Today, we struggle to rationalize Peter Thiel’s power and influence as he moves further and further out there. We were confused by his seasteading funding, angered by his negative views on women’s voting rights, amused by his reported fixation with living to 120, and annoyed by his keynoting the Republican National Convention.
But we are completely outraged to read about Thiel donating $1.25 million to Trump, “apparently unfazed by the storm around the candidate in the last week following the broadcasting of lewd conversations.”
While all of us believe in the ideas of free speech and open platforms, we draw a line here. We agree that people shouldn’t be fired for their political views, but
this isn’t a disagreement on tax policy, this is advocating hatred and violence.
And donating $1.25 million is a lot more than speech.
Money is power.
Giving more power to someone whose ascension and behavior strike fear into so many people is unacceptable. His attacks on Black, Mexican, Asian, Muslim, and Jewish people, on women, and on others are more than just political speech; fueled by hate and encouraging violence, they make each of us feel unsafe.

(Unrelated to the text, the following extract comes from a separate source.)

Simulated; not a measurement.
{"formula": "C13H14BrNO", "space_group": "P-1", "property": "orbital make-up of the electronic states", "method": {"name": "r²SCAN+rVV10, with Löwdin's projections of the states", "program": "our DFT code", "known_error": "In our tests on 61 crystals, our DFT code and VASP agreed within 0.05 eV on a centre and 1 point on a share nine times in ten, but another choice of orbitals often changes a share by 10 to 60% of itself, and typically moves a centre by 0.1 eV, or by 0.3 for an early metal's d and 0.7 for a metal's p."}, "notes": ["Our DFT code projects the states on free atoms' orbitals, made orthogonal by Löwdin's method, and our own script averages over energy, so counts and shares are approximate.", "A shell's centre is the mean energy of the middle 80% of its filled states, over all its element's atoms, and its marks are the means around their 10% and 90% points. Its count includes its share of the bonds, so a formally empty shell has one too.", "Energies are from the valence-band top, and states are counted down to −12 eV. A shell may have gaps between its marks, so its centre is a mean and needn't be a level. Weight in a distant band can pull a mark far out, and the centre too.", "The shares of the highest filled and the lowest empty state are means over any states that are degenerate with them. Those within 0.3 eV can differ, since a flatter band nearby can outweigh that state.", "The rest of the states lies in shells that aren't named, such as most elements' outer s, or in no orbital, as between the atoms.", "These states are calculated without spin–orbit coupling, which would split Br 4p.", "The remaining notes are on the crystal's structure and ground state.", "In a crystal of molecules, the gap in r²SCAN+rVV10 was typically 35 to 45% narrower than by G₀W₀ in our tests."], "caution": "Some of these results are doubtful; see the notes after them.", "structure": {"cell": {"a": 6.832, "b": 7.397, "c": 12.062, "alpha": 99.2, "beta": 99.67, "gamma": 103.11}, "sites": [["C", "2i", 0.044, 0.2102, 0.2931], ["C", "2i", 0.0733, 0.7621, 0.8188], ["C", "2i", 0.1776, 0.0761, 0.268], ["C", "2i", 0.2348, 0.2247, 0.0984], ["C", "2i", 0.259, 0.3112, 0.9106], ["C", "2i", 0.2536, 0.285, 0.7015], ["C", "2i", 0.3321, 0.1601, 0.2006], ["C", "2i", 0.3261, 0.6806, 0.2644], ["C", "2i", 0.3362, 0.2446, 0.0079], ["C", "2i", 0.3454, 0.2743, 0.6073], ["C", "2i", 0.3671, 0.306, 0.8128], ["C", "2i", 0.4218, 0.6763, 0.1716], ["C", "2i", 0.4447, 0.7091, 0.3739], ["H", "2i", 0.0073, 0.3226, 0.0289], ["H", "2i", 0.0667, 0.8471, 0.6574], ["H", "2i", 0.0812, 0.9395, 0.2171], ["H", "2i", 0.0903, 0.2744, 0.6883], ["H", "2i", 0.1381, 0.6401, 0.8057], ["H", "2i", 0.1401, 0.347, 0.3442], ["H", "2i", 0.2007, 0.8887, 0.8573], ["H", "2i", 0.1613, 0.6609, 0.2488], ["H", "2i", 0.2586, 0.0488, 0.3472], ["H", "2i", 0.2552, 0.2547, 0.5214], ["H", "2i", 0.3272, 0.6513, 0.0861], ["H", "2i", 0.4186, 0.0602, 0.1726], ["H", "2i", 0.4457, 0.2857, 0.2557], ["H", "2i", 0.4775, 0.2007, 0.0131], ["O", "2i", 0.0975, 0.3686, 0.8997], ["N", "2i", 0.0567, 0.2681, 0.0981], ["Br", "2i", 0.3131, 0.725, 0.5011]], "relaxed_in": "r²SCAN+rVV10", "starting_structure": "a measured one from the Crystallography Open Database"}, "values": {"filled_shells": {"C 2p": {"electrons_per_atom": 2.8, "centre_eV": -5.2, "lower_mark_eV": -9.6, "upper_mark_eV": -1.7}, "H 1s": {"electrons_per_atom": 0.7, "centre_eV": -5.83, "lower_mark_eV": -10.3, "upper_mark_eV": -3.0}, "O 2p": {"electrons_per_atom": 4.7, "centre_eV": -3.1, "lower_mark_eV": -6.7, "upper_mark_eV": -0.5}, "N 2p": {"electrons_per_atom": 3.7, "centre_eV": -5.89, "lower_mark_eV": -10.8, "upper_mark_eV": -0.6}, "Br 4p": {"electrons_per_atom": 5.0, "centre_eV": -2.92, "lower_mark_eV": -6.1, "upper_mark_eV": -1.5}}, "shares_within_0.3_eV_of_the_valence_band_top_percent": {"C 2p": 57, "N 2p": 22, "O 2p": 14, "H 1s": 4, "Br 4p": 2, "the rest": 2}, "shares_within_0.3_eV_of_the_conduction_band_bottom_percent": {"C 2p": 71, "O 2p": 11, "N 2p": 9, "H 1s": 3, "Br 4p": 1, "the rest": 4}, "shares_of_the_highest_filled_state_percent": {"C 2p": 54, "N 2p": 26, "O 2p": 13, "H 1s": 4, "Br 4p": 1, "the rest": 2}, "shares_of_the_lowest_empty_state_percent": {"C 2p": 73, "O 2p": 11, "N 2p": 6, "H 1s": 3, "Br 4p": 2, "the rest": 5}}, "ground_state": {"method": "r²SCAN+rVV10", "program": "our DFT code", "energy_above_hull_meV_per_atom": 197, "magnetic_order": "none"}, "notes_on_the_results": {"notes": ["What a shell has below the lowest energy that is counted, as in the 2s bands of N, O and F, is left out, so its count can be short. That limit may run through a band here, so the marks and centres of H 1s and N 2p may depend on it."]}, "run_times": {"this_property": ["Our DFT code, r²SCAN+rVV10 single point with density of states (60 atoms, 48 k-points, 360-point k-mesh for the density of states): 2.9 min on 16 vCPUs (Intel Xeon)."]}}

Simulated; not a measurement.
{"formula": "LaPdAu2", "space_group": "Cmcm", "property": "optical response and colour of a metal", "method": {"name": "r²SCAN", "program": "dft", "known_error": "In our tests on 21 metals, its reflectance near 633 nm missed the measured one by 4 percentage points in the median, but by 19 to 28 in copper, TiN and AuAl₂, and in an earlier test by 38 in VN."}, "notes": ["The spectrum is that of independent particles, without local fields or spin–orbit coupling. The free electrons' damping isn't calculated, but taken as 0.1 eV. The transitions between bands are smeared by 0.1 eV, and their lifetimes, which would smooth peaks and dips, are left out.", "A reflectance is a flat surface's at normal incidence, and the colour is that of its mirror reflection in daylight. They and ε are means over polarisations. The film is free-standing and has that mean ε, and the sunlight is AM1.5G. The sphere is far smaller than the wavelength, and a value for a range is a mean over photon energy.", "r²SCAN puts the filled d bands of Au too high, so any transitions from them begin too low, in a true metal by some tenths of an eV. r²SCAN misplaces the f levels of La, so the transitions from or to them are unreliable.", "The lowest plasmon is taken as the first energy at which ε₁ rises through zero with an ε₂ under 2, or under 5 if that zero is sharp. The strongest peak of energy loss can lie far higher. Over 8 eV ε₁ often grazes zero, so the plasmon can be many eV wide, and another zero could have counted. Its energy hasn't been tested against measurement."], "values": {"unscreened_plasma_energy_of_free_electrons_eV": 3.83, "least_unscreened_plasma_energy_over_polarisations_eV": 2.93, "polarisation_of_plasmon_and_onset": "along c", "lowest_plasmon_eV": 9.97, "interband_onset_eV": null, "reflectance_percent": {"450 nm": 47, "550 nm": 46, "633 nm": 51, "650 nm": 51}, "permittivity_at_633_nm": {"ε1": 0.89, "ε2": 16}, "interband_ε2": {"0.5 eV": 45, "0.75 eV": 40, "1 eV": 34, "1.25 eV": 22, "1.5 eV": 18, "2 eV": 15, "3 eV": 12, "5 eV": 7.9}, "colour_CIELAB": {"L*": 75, "a*": 2, "b*": 1, "C*": 2}, "sunlight_absorbed_by_an_opaque_piece_percent": 45, "daylight_through_a_10_nm_film_percent": 30, "width_of_hyperbolic_range_eV": 0.0, "absorption_of_a_small_sphere_in_water_um2_per_um3": {"400 to 700 nm": 17, "700 to 1350 nm": 6.8}, "mean_interband_ε2_from_800_to_2500_nm": 31}, "structure": {"cell": {"a": 4.397, "b": 10.192, "c": 7.616}, "sites": [["La", "4c", 0, 0.0758, 0.25], ["Pd", "4c", 0, 0.784, 0.25], ["Au", "8f", 0, 0.3682, 0.0559]], "relaxed_in": "r²SCAN", "starting_structure": "a calculated one from the Alexandria database"}, "ground_state": {"method": "r²SCAN", "program": "dft", "energy_above_hull_meV_per_atom": 0, "magnetic_order": "none"}, "notes_on_the_results": {"notes": ["The free electrons' plasma energy is 3.83 eV (4.2 along a, 2.9 along b and 4.3 along c). The plasmon is given for light polarised along c, where the crystal conducts best. That polarisation's ε₁ first rises through zero at 2.26 eV, but with an ε₂ of 11 that is too damped to count as a plasmon. The lowest zero that is sharp, or has little loss, is the plasmon at 9.97 eV.", "For light polarised along c, the ε₂ of the transitions between bands is already over 1 at 0.3 eV, the lowest energy that is looked at, so no onset is given. A clear window, in which it stays under 1 just above the plasmon, is looked for only where the plasmon lies under 5 eV.", "At 633 nm, by axis, ε is 2.9 + 18i along a, 5.1 + 16i along b and −5.3 + 14i along c. Depending on the polarisation, it reflects 49% along a, 46% along b and 57% along c, a contrast of 11 points.", "The absorption of a small sphere of it in water has no strong, clear peak between 0.5 and 5 eV, but rises to 64 μm² per μm³ by 5 eV. The sphere's plasmon needs ε₁ near −3.5 and a small ε₂.", "From 1.53 eV to 3.54 eV, ε₁ is negative for one polarisation and positive for another, and that is the widest of several such stretches. But to count as hyperbolic it has to be larger in size than ε₂ in both, and no such range is 0.05 eV wide. Within that stretch it comes nearest at 1.90 eV, where ε is 2.8 + 17i along a, 5.8 + 16i along b and −5.5 + 15i along c."]}, "run_times": {"this_property": ["r²SCAN single point with independent-particle optics (8 atoms, 400 k-points, 200-point k-mesh for the optics, 153 bands, k·p interpolation between the k-points): 2.3 min on 4 vCPUs (AMD EPYC)."]}}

At Project Include, our mission is to give everyone a fair chance to succeed in the workplace. “Everyone” means all groups to us, but we draw a line at individuals who fund violence and hate. We believe differences should be bridged with tolerance and empathy, not amplified by rage and fear. Diversity and inclusion are the source of open discussions and better decisions.
YC has cited many reasons for leaving Thiel in his current role, some of which we can understand. We at Project Include have no direct relationship with Thiel, so it is easier for us to explicitly distance ourselves from him.
We have hope for YC; YC has openly acknowledged bias and harassment problems in tech, and it has made progress in diversity and inclusion in its own organization over the last few years. We saw an opportunity to work with YC companies interested in building vibrant and diverse organizations, and we actively invited YC as a contributor to our VC Include program to gain access to its nearly 1,000 companies and CEOs, who are greatly admired and emulated.
But Thiel’s actions are in direct conflict with our values at Project Include. Because of his continued connection to YC, we are compelled to break off our relationship with YC. We hope this situation changes, and that we are both willing to move forward together in the future. Today it is clear to us that our values are not aligned.
Sometimes hard decisions aren’t that hard after all.